Sons of narcissistic mothers: I know you exist too. As do sons and daughters of narcissistic fathers. I think if I had my time again I would have made this website more general: children of narcissistic parents maybe. But it is what it is. And my experience, that I could write about, is of being the daughter of a narcissistic mother.

To the extent that being the son of a narcissistic mother is the same experience as for daughters, this website is for you too, and welcome to you, and I hope you get value from it. To the extent that it is different, I cannot write about it.

The mother-daughter relationship is very specific. It is from her mother that a girl learns what it means to be a woman. A good functional mother helps her daughter grow into that woman, giving her practical advice regarding body changes, and health, and mothering in her turn, and hints and tips about being a woman in this world. Daughters of narcissistic mothers lose all that, and that is my experience and what I know.
But the mother-son relationship is very specific too. It is through his relationship with his mother that a boy learns how to relate to women, and of course with a narcissistic mother a man is going to not have a healthy model for those relationships.

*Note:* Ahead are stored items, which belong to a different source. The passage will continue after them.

DFT results

r2SCAN with spin-orbit coupling run on In2 Se4 Te1 (I4/m), temperature: 300, doping: 20 finished: inertial (conductivity) effective mass at 300 K with 10²⁰ electrons/cm³ = 0.29 m₀, power factor S²σ at optimal electron doping at 300 K for a relaxation time of 10 fs = 7.8 μW/(cm K²), n-type PF_max (best axis, 300 K, τ = 10 fs) = 8.0 μW/(cm K²), transport effective mass of holes for p = 10²⁰ cm⁻³ at 300 K = 1.65 m₀, (S²σ)_max for hole doping (CRTA, τ = 10 fs, T = 300 K) = 37.6 μW/(cm K²), maximum p-type power factor along the best axis at 300 K (τ = 10 fs) = 45.6 μW/(cm K²)
r²SCAN run on As1 Be36 C36 N71 (Fmm2) finished: ρ = 2.19 g/cm^3, formation energy with respect to competing phases = 85 meV/atom, energy of cohesion = 5.73 eV/atom
a learned potential, on a structure that the potential relaxed and DFT didn't run on Ca1 Cu8 Ho8 Pb7 (Fmm2) finished: MLIP-relaxed volume (no DFT relaxation) = 22.18 Å3/atom, MLIP formation energy (MLIP-relaxed structure, no DFT relaxation) = -0.332 eV/atom, MLIP energy above competing phases (MLIP-relaxed structure, no DFT relaxation) = 157 meV/atom
HSE run on ScAlN2 (Pmc21) finished: calculated minimum direct band gap = 4.30 eV, ρ = 3.43 g/cm^3, formation energy with respect to competing phases = 195 meV/atom
r2SCAN+rVV10 run on AgMg2GaS4 (Pmn21) finished: E_form = -1.1 eV/atom
r2SCAN+rVV10 run on Ge1 K2 Te4 Zn1 (I-42m), (110) face finished: E_vac − E_VBM = 3.3 eV
r2SCANh run on ordered Sc0.9375In0.0625WN3 (R3) finished: atomic volume = 12 Å3/atom
a calculation of effective masses (r2SCAN on HSE06's structure, without spin-orbit coupling) run on ordered CdSn0.5Si0.5P2 (I-4) finished: effective electron mass mn* in the direction of lowest mass = 0.15 m₀, m*e along the heaviest axis = 0.22 m₀, electron density-of-states effective mass = 0.16 m₀, splitting between the lowest and next conduction bands at the conduction band minimum = 0.29 eV, minimum energy separation to the next conduction band for states near the CBM = 0.23 eV, energy of the lowest opposite-spin conduction state above the conduction band minimum = 0.00 eV
r2SCAN+rVV10 run on Ca1 Ge1 I4 (C2/m), (100) face finished: electron affinity (semilocal DFT) = 3.59 eV, VBM depth below vacuum (semi-local functional) = 6.12 eV
r²SCAN run on Bi1 Ga2 Sb1 (I-42d) finished: magnetization M = 0.0 μB/atom
a hydrogen-like model (on r2SCAN+rVV10's band mass) run on ordered Mg0.2Hg0.8S (I-4m2), interstitial H (H_i) (remark: a hydrogen-like estimate) finished: trap depth of the deepest defect level, relative to the nearest band edge = 0.01 eV, donor ionisation energy (EC − ED) = 0.01 eV
r²SCAN run on ordered ZnSn0.5Ge0.5As2 (I-4) finished: elastic shear modulus = 39 GPa, Young's modulus E = 98 GPa
r²SCAN run on As3 Si1 Ti2 (P-4m2) finished: B0 = 127 GPa
r²SCAN run on Ga11 La6 O28 Ta1 (C2), (11-1) face (remark: perhaps lowered by a distortion) finished: E_surf = 1.2 J m-2
the study of a defect (r2SCAN, against HSE06's band edges, with one trapped carrier's self-interaction removed) run on weberite-type La3TaO7 (Cmcm), interstitial Be (Be_i) finished: ΔHf of the defect at EF = E_VBM + Eg/2 in its most favorable growth limit = -1.22 eV, interstitial formation energy at mid-gap (elemental reference) = -2.18 eV
r2SCAN+U run on monoclinic ErNiO3 (remark: 4f moments left out) finished: magnetization M = 0.2 μB/atom
r2SCAN+rVV10 run on Cd2 Mg1 Te3 (I-4m2), (116) face finished: E_surf = 0.4 J m-2
r2SCAN+rVV10 run on SiAs (P63/mmc) finished: elastic shear modulus = 26 GPa, Young's modulus E = 64 GPa
r²SCAN run on ordered Ba0.25Ca0.75TiO3 (P4/mmm) finished: E_form = -3.4 eV/atom
r2SCANh run on Cu7 In9 S16 (I-4), without spin polarization finished: calculated energy gap = 0.1 eV
r2SCAN+rVV10 run on S3 Si1 Th4 (I4/mmm) finished: atomic volume = 24 Å3/atom
r2SCAN+rVV10 run on Ga1 Sb1 Sr4 (Pmn21), (110) face finished: vacuum work function = 2.6 eV
r²SCAN run on Gd1 In2 Rh1 (Cmcm) finished: magnetization M = 1.9 μB/atom
r²SCAN run on Co3 Ge1 Mn2 (P-3m1) finished: spin polarization P of the electric current (P < 0 for minority spin) = 98 %, ħω_p (minimum over directions) = 2.83 eV, highest Drude plasma frequency along any direction = 3.07 eV, resistivity–MFP product = 19.2 10⁻¹⁶ Ω m², (ρλ)_min (best transport axis) = 17.8 10⁻¹⁶ Ω m², resistivity–mean free path product along the least favorable axis = 19.9 10⁻¹⁶ Ω m²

It can cause problems in later relationships too, as his narcissistic mother can try to interfere in his marriage and the son’s partner would struggle to understand why he concedes to his mother so much. This can be a problem for daughters of narcissistic mothers too, of course, but I imagine it’s worse for men as our culture expects men to be strong and independent, and here is this man giving into his mother’s demands and whims. His whole concept of masculinity can be damaged by this. We could of course discuss whether that’s a fair concept of masculinity, but that’s a whole different topic. The reality for now is that strength and independence are considered hallmarks of masculinity, and the bullied son of a narcissistic mother can fail to show those traits sufficiently for his, or others’, liking.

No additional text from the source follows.